#### TASK ITEM
Your answer should be the lines below from the one holding "According to MVS, Hf2ZrTaW4Si4" through the one holding "Answer: surface energy", copied exactly and with nothing else.

═══ GIVEN DATA

Computed values

According to MVS, Hf2ZrTaW4Si4 in Amm2 ((1+1) SL) has a calculated bandgap energy of 0.00 eV.

When IrGe (Pnma) is measured, the band gap is 0 eV (a metal, no gap). At the LDA level, IrGe in Pnma shows a calculated bandgap energy of 0.00 eV.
When a neutral Ni vacancy (site 1 of 2) in PtNi6Ge [P-6m2] (24-atom cell, from the pure elements) is calculated with PBEsol, the energy of formation is 1.26 eV.

We ran PBEsol on a substitutional Ag impurity at the Pt site in Cs₂PtH₄ [No. 136] (1 of 4 replaced) and found that its cell spin magnetic moment is 1 μB and its maximum local spin moment is 0.172 μB.

When the (112̄0) face of FeCo₃Pd₂ [No. 156] (slab thickness = 7.8 Å) is calculated with r2SCAN, the mean density of states in a window of roughly ±0.2 eV centred on E_F is 0.665 states/eV per atom, the spin polarisation of the electronic states near the Fermi level is -51.86 % and the maximum local spin moment is 3.218 μB.

When a neutral vacant La site (14-fold site) in La₆CoTe₂ [No. 157] (27 atoms/cell) is calculated with vdW-DF3-opt2, the mean density of states in a window of roughly ±0.4 eV centred on E_F is 1.012 states/eV per atom.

DFT results

Task: estimate the DFT-HSE06 result for the (11-20) surface of CoNiCu2 (space group R3m) (6.2 Å film) (remark: doubtful: it includes the strain energy of another functional's geometry).
Answer: surface energy per unit area 1.50 J/m2

Task: estimate the DFT-HSE06 result for a substitutional Ir impurity at the Rh site in Zr2NbRh (space group P4/mmm) (1 in 8).
Answer: density of states N(E) averaged over approximately EF ± 0.4 eV 0.761 states/eV per atom

Q: What does DFT-PBEsol give for a (001)-oriented film of YCoAl2 (about 14 Å thick, with Ge for the outermost Al)?
A: The density of states N(E) averaged over approximately EF ± 0.2 eV is 0.717 states/eV per atom.

Q: What does DFT-r2SCAN give for the (10-11) surface of BaCa2Mg2Sn2 (space group R-3m) (13.0 Å film)?
A: The density of states N(E) averaged over approximately EF ± 0.2 eV is 0.485 states/eV per atom.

DFT results

BaGa2O4 (space group P-31m), (10-11) surface
functional: DFT-r2SCAN
γ_surf: 1.02 J/m2

(210)-oriented cubic Cs₂RbFeF₆ surface (space group Fm3̄m)
functional: r2SCAN+U
γ_surf: 0.41 J/m2

(011)-oriented orthorhombic CdIn₃SnP₅ surface (space group C222₁)
functional: r2SCAN+rVV10
γ_surf: 0.84 J/m2

Ca3WO6 (space group R-3), (11-20) surface
functional: r2SCAN+U
γ_surf: 1.03 J/m2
{"compound": "magnesium telluride (MgTe)", "space_group": "F-43m", "system": "ε_biax = +1.6% in the (001) plane", "experiment": "unstrained MgTe (P63mc): volume 33.00 Å³/atom (diffraction)", "method": "DFT-PBEsol", "V/N [A^3/atom]": 34}
{"compound": "CdBeSeTe", "space_group": "P3m1", "method": "SCAN+rVV10", "ΔHf [eV per atom]": -0.5}
{"compound": "AlB2AsPSb", "space_group": "Cm", "method": "vdW-DF-cx", "remark": "doubtful: it includes the strain energy of another functional's geometry", "ΔE_mix vs. P3m1 AlB2P2Sb and P3m1 AlB2As2Sb [meV per atom]": 0.698}
{"compound": "Al2InGaAsSb3", "space_group": "Amm2", "method": "hybrid DFT (HSE06)", "ΔHf [eV per atom]": -0.3}
{"compound": "Rb3KH4", "space_group": "Pm-3m", "method": "DFT-PBEsol", "K0 [GPa]": 13}
{"compound": "MgTiRhIn", "space_group": "F-43m", "method": "TM", "harmonic mean of the directional hole effective masses [mₑ]": 0.941}
{"compound": "Cd2Zn3S2Te3", "space_group": "R3m", "method": "PET-OMat-S+D3(BJ) (machine-learned potential)", "ΔHf [eV per atom]": -0.5}
{"compound": "Pd3Pt3Ag2", "space_group": "C2/m", "method": "BEEF-vdW", "remark": "doubtful", "ΔE_mix vs. Cmmm Pd3Ag and Cmmm Pt3Ag [meV per atom]": -4.182}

══════

#### THE COMPLETED TASK
According to MVS, Hf2ZrTaW4Si4 in Amm2 ((1+1) SL) has a calculated bandgap energy of 0.00 eV.

When IrGe (Pnma) is measured, the band gap is 0 eV (a metal, no gap). At the LDA level, IrGe in Pnma shows a calculated bandgap energy of 0.00 eV.
When a neutral Ni vacancy (site 1 of 2) in PtNi6Ge [P-6m2] (24-atom cell, from the pure elements) is calculated with PBEsol, the energy of formation is 1.26 eV.

We ran PBEsol on a substitutional Ag impurity at the Pt site in Cs₂PtH₄ [No. 136] (1 of 4 replaced) and found that its cell spin magnetic moment is 1 μB and its maximum local spin moment is 0.172 μB.

When the (112̄0) face of FeCo₃Pd₂ [No. 156] (slab thickness = 7.8 Å) is calculated with r2SCAN, the mean density of states in a window of roughly ±0.2 eV centred on E_F is 0.665 states/eV per atom, the spin polarisation of the electronic states near the Fermi level is -51.86 % and the maximum local spin moment is 3.218 μB.

When a neutral vacant La site (14-fold site) in La₆CoTe₂ [No. 157] (27 atoms/cell) is calculated with vdW-DF3-opt2, the mean density of states in a window of roughly ±0.4 eV centred on E_F is 1.012 states/eV per atom.

DFT results

Task: estimate the DFT-HSE06 result for the (11-20) surface of CoNiCu2 (space group R3m) (6.2 Å film) (remark: doubtful: it includes the strain energy of another functional's geometry).
Answer: surface energy per unit area 1.50 J/m2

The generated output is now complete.